5. The Garbage Can Model: The view of decision making as an unstructured process is taken to its extreme in the garbage can model. This model turns the decision making process around and argues that organizations are as likely to start making decisions from the solutions side as from the problem side. In others words, decision makers may propose solutions to problems that do not exist; they create a problem that they can solve with solutions that are already available.
Garbage can decisions making arises in the following way: An organization has a set of solutions, or skills, with which it can solve certain problems- for example, how to generate new customers, how to lower production costs, or how to innovate products. Possessing these skills in making custom-designed furniture. The head of the marketing department persuades the company president that the organization should exploit these skills by expanding internationally. Thus a new problem- how to manage how to manage international expansion- is created because of the existence of a solution- the ability to make superior custom-designed furniture.

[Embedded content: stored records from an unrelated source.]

Sb(01-15)/BaMg2As2(0001) interface
functional: ML-r²SCAN+rVV10 with HSE06 band edges
remark: this method failed a lab check
electron barrier: 1.10 eV

MnPt(110)/Bi2O2Se(101) interface
functional: ML-r²SCAN+rVV10 with HSE06 band edges
remark: this method failed a lab check
electron barrier: -0.54 eV

Im-3m Cs(111) on Fm-3m CdF2(111)
functional: ML-r²SCAN+rVV10 with HSE06 band edges
remark: this method failed a lab check
electron barrier: -0.06 eV

P-3m1 Ni2In3(10-10) on R-3m Cs2O(0001)
functional: ML-r²SCAN+rVV10 with HSE06 band edges
remark: this method failed a lab check
electron barrier: 1.67 eV

Ni3N(0001)/AlGaAs2(112) [zincblende (110)] interface
functional: ML-r²SCAN+rVV10 with HSE06 band edges
remark: this method failed a lab check
electron barrier: 0.71 eV

GdSb(100)/SiGe(110) interface
functional: ML-r²SCAN+rVV10 with HSE06 band edges
remark: this method failed a lab check; 4f levels left out
electron barrier: 0.74 eV

SrHg(111)/RbMnF3(110) interface
functional: ML-r²SCAN+rVV10 with HSE06 band edges
remark: this method failed a lab check
electron barrier: 1.60 eV

Ir(110)/GaGeTe(0001) interface
functional: ML-r²SCAN+rVV10 with HSE06 band edges
remark: this method failed a lab check
electron barrier: 0.45 eV

V(110)/LiO(11-20) interface, coincidence cell 3
functional: ML-r²SCAN+rVV10 with HSE06 band edges
remark: this method failed a lab check
electron barrier: 1.31 eV

MoN(10-11)/SrGa2Te4(110) interface, coincidence cell 2
functional: ML-r²SCAN+rVV10 with HSE06 band edges
remark: this method failed a lab check
electron barrier: 0.05 eV

HoAs(100)/PbSe(100) interface
functional: ML-r²SCAN+rVV10 with HSE06 band edges
remark: this method failed a lab check; 4f levels left out
electron barrier: -0.14 eV

Zr5Ge3(10-10)/Ca3VN3(001) interface
functional: ML-r²SCAN+rVV10 with HSE06 band edges
remark: this method failed a lab check
electron barrier: 0.54 eV

Pbcn W2C(101) on P3121 AlPO4(0001)
functional: ML-r²SCAN+rVV10 with HSE06 band edges
remark: this method failed a lab check
electron barrier: 2.93 eV

ScAl3(110)/GaPO4(0001) interface
functional: ML-r²SCAN+rVV10 with HSE06 band edges
remark: this method failed a lab check
electron barrier: 1.56 eV

ScB12(100)/Ca4As2O(001) interface
functional: ML-r²SCAN+rVV10 with HSE06 band edges
remark: this method failed a lab check
electron barrier: 0.67 eV

TiAl(101)/ZnTe(100) interface
functional: ML-r²SCAN+rVV10 with HSE06 band edges
remark: this method failed a lab check
electron barrier: 1.35 eV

ML estimates for real and hypothetical materials (not simulated directly)

Compound & Space group & Theory & Predicted electronic band gap [eV] \\
\hline
IrPt13RhW2 & P-4 & ML-DFT (r2SCAN) & 0.00 \\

ML-r2SCAN meta-GGA gives La3Mg4GaSi4 [Fmmm] a DOS at E_F of 0.356 per eV per atom. ML-r2SCAN meta-GGA gives CeV11Mo5Pt5 [P3] a Young's modulus (Y) of 244 GPa. ML-r2SCAN meta-GGA gives Cr10Co3Cu5Rh6 [P3] an imaginary part of the interband dielectric function at 1.25 eV of 47.1. ML-r2SCAN shifted to the HSE06 gap gives Rb2NaLiPu2Cl12 [Cc] a direct optical absorption coefficient α at λ = 589 nm of 0.0 per μm. ML-r2SCAN meta-GGA gives HfTi2Rh3 [P4/mmm] a ratio of bulk modulus to shear modulus of 3.63. ML-r2SCAN meta-GGA predicts that ordered Hf0.25Zr0.75Co2 [R3m] has a magnetization of 0.551 T. ML-r2SCAN meta-GGA predicts that YRh4Ge6 [I-42m] has a longitudinal sound velocity of 5.26 km/s. ML-r2SCAN+rVV10 predicts that CaY3Sb8Ir4 [Cm] has a current spin polarisation P of 8 %.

ML estimates:

ML-HSE06 run on tetragonal TiHf22N15 (P-4m2) finished: predicted bandgap energy = 0.00 eV
ML-HSE06 run on rhombohedral Cu2Ti8O19 (R-3) finished: predicted bandgap energy = 2.09 eV
ML-HSE06 run on tetragonal Ga3InSr2SiGe3 (P-4m2) finished: predicted bandgap energy = 0.00 eV
ML-HSE06 run on triclinic C16H20FeN14S2 (P-1) finished: predicted bandgap energy = 3.64 eV
ML-HSE06 run on triclinic Al2Mg2Ba3Na2N6 (P1) finished: predicted bandgap energy = 2.53 eV
ML-HSE06 run on trigonal Ta2Na2Rb3KSe8 (P3) finished: predicted bandgap energy = 2.83 eV
ML-HSE06 run on GaCuBeSiS4 (Pna21) finished: predicted bandgap energy = 2.97 eV
ML-HSE06 run on CsHI2 (C2/c) finished: predicted bandgap energy = 4.74 eV
ML-HSE06 run on triclinic Ge16F24Br2O8 (P-1) finished: predicted bandgap energy = 3.67 eV
ML-HSEsol run on orthorhombic Al3BeGeN5 (Cmc21) finished: predicted bandgap energy = 4.99 eV
ML-HSE06 run on orthorhombic Au3Ag2ZnNaO6 (C222) finished: predicted bandgap energy = 1.44 eV
ML-DD-RSH-CAM run on SrScInO4 (Pmc21) finished: predicted bandgap energy = 5.86 eV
Output of a DFT surrogate for real and hypothetical materials:

compound  symmetry  theory  E_g (r2SCAN, no SOC) [eV]
SrCuBi  P63/mmc  ML-DFT (r2SCAN)  0.09
BiPbO2I  Cmcm  ML-DFT (r2SCAN)  2.51
Tl2NaK3Cl6  C2/m  ML-DFT (r2SCAN)  4.31
Sc6Zr2Na3K3Se16  P212121  ML-DFT (r2SCAN)  1.37
C9H12F2O5  P21  ML-DFT (r2SCAN)  5.47
Rb2La2SnS6  C2/m  ML-DFT (r2SCAN)  1.94
W3SnCs2O12  C2/c  ML-DFT (r2SCAN)  3.69
Nb3Sr4NaO12  Im-3m  ML-DFT (r2SCAN)  3.07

| formula | symmetry | case | functional | remark | result |
|---|---|---|---|---|---|
| ZrMoS4 | P-1 | (010) slab, from the bulk band edges | ML-r²SCAN | - | ionization potential (IP) 5.92 eV |
| CsRbSmYS4 | Pmma | - | ML-r²SCAN | - | isotope-pure κ_ph at T = 300 K, averaged over directions (BTE, r2SCAN) 2.59 W/(m·K) |
| AsP2RuPbO10 | C2 | - | ML-HSE06 | - | high-frequency dielectric constant 3.92 |
| RbIO3(11-20) [R3m]/ZnTe(100) [F-43m] interface | - | - | ML-r2SCAN+rVV10 with HSE06 band edges | - | valence-band edge of RbIO3 above that of ZnTe -2.76 eV |
| KBi(IO3)3(OH) | P-1 | (-111) slab | ML-r²SCAN | - | E_surf 0.27 J/m2 |
| a-SiO2/(Th,La)O_x/a-HfO2 (Th:La = 75:25 in the interlayer) | - | - | ML-r²SCAN | a learned potential made the glass; this method failed a lab check; the HfO2 is largely crystalline | ΔV_th -0.457 V |
| amorphous 78.8SrO–21.2Sc2O3 (mol%) | - | - | ML-r2SCAN+rVV10 | a learned potential made the glass | density ρ 4.22 g/cm^3 |
| Hf2Zr2TiSnC4 | Cm | - | ML-r²SCAN | - | enthalpy of formation -0.93 eV atom⁻¹ |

Properties predicted by machine learning

ML-HSE06 run on Sm3Au3Bi4 (I-43d, #220), Sm-site Mg (remark: further charges may be stable; 4f levels left out) finished: transition level above valence band (+1/0) = 0.0 eV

Machine-learning estimates (not calculations).

ML-r²SCAN+rVV10 and r²SCAN gives AgMg<sub>2</sub>GaSe<sub>4</sub> (silver magnesium gallium selenide) (I-42m) a largest longitudinal piezoelectric voltage constant of 64 mV m/N. ML-r2SCAN predicts that BeSnN<sub>2</sub> (beryllium tin nitride) (Pna2<sub>1</sub>) has a largest longitudinal piezoelectric voltage constant of 28 mV m/N. ML-r²SCAN+U and HSE06 predicts that MnFe<sub>3</sub>Se<sub>2</sub>S<sub>2</sub> (Cm) has a largest longitudinal piezoelectric voltage constant of 48 mV m/N. ML-r2SCAN predicts that CaCo<sub>2</sub>Sb<sub>2</sub> (calcium cobalt antimonide) (P3<sub>2</sub>21) has a largest longitudinal piezoelectric voltage constant of 46 mV m/N.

While an organization is encountering new problems of its own making, it is also trying to find solutions to problems it has identified in its environment or in its internal operations. To further complicate the decision making process, different coalitions of managers may champion different alternatives and compete for resources to implement their own chosen solutions, and the preferences of different individuals and coalitions all mix together and contend with one another for organizational attention and action. In this situation, an organizational becomes an organized anarchy in which the selection of alternatives depends on which coalition’s or manager’s definition of the situation holds sway at the moment. Chance , luck, and timing are important determinants of what the organization decides to do, because the problem that is currently the major source of uncertainty facing the organization has the best chance of being dealt with. Outcomes for the organization become more uncertain than usual, and decision making becomes fluid, unpredictable, and even contradictory.
The following diagram shows the garbage can model.
Conclusion
The reality of decision making in organizations is clearly a far cry from the process described by the rational model. Instead of benefiting from the wisdom of all knowing managers generating all possible solutions and agreeing on the best one so that decisions can be programmed over time, real organizations are forced to make unprogrammed decisions in an unstructured, garbage-can-like way in order to deal with the uncertainity of the environment that suurounds them.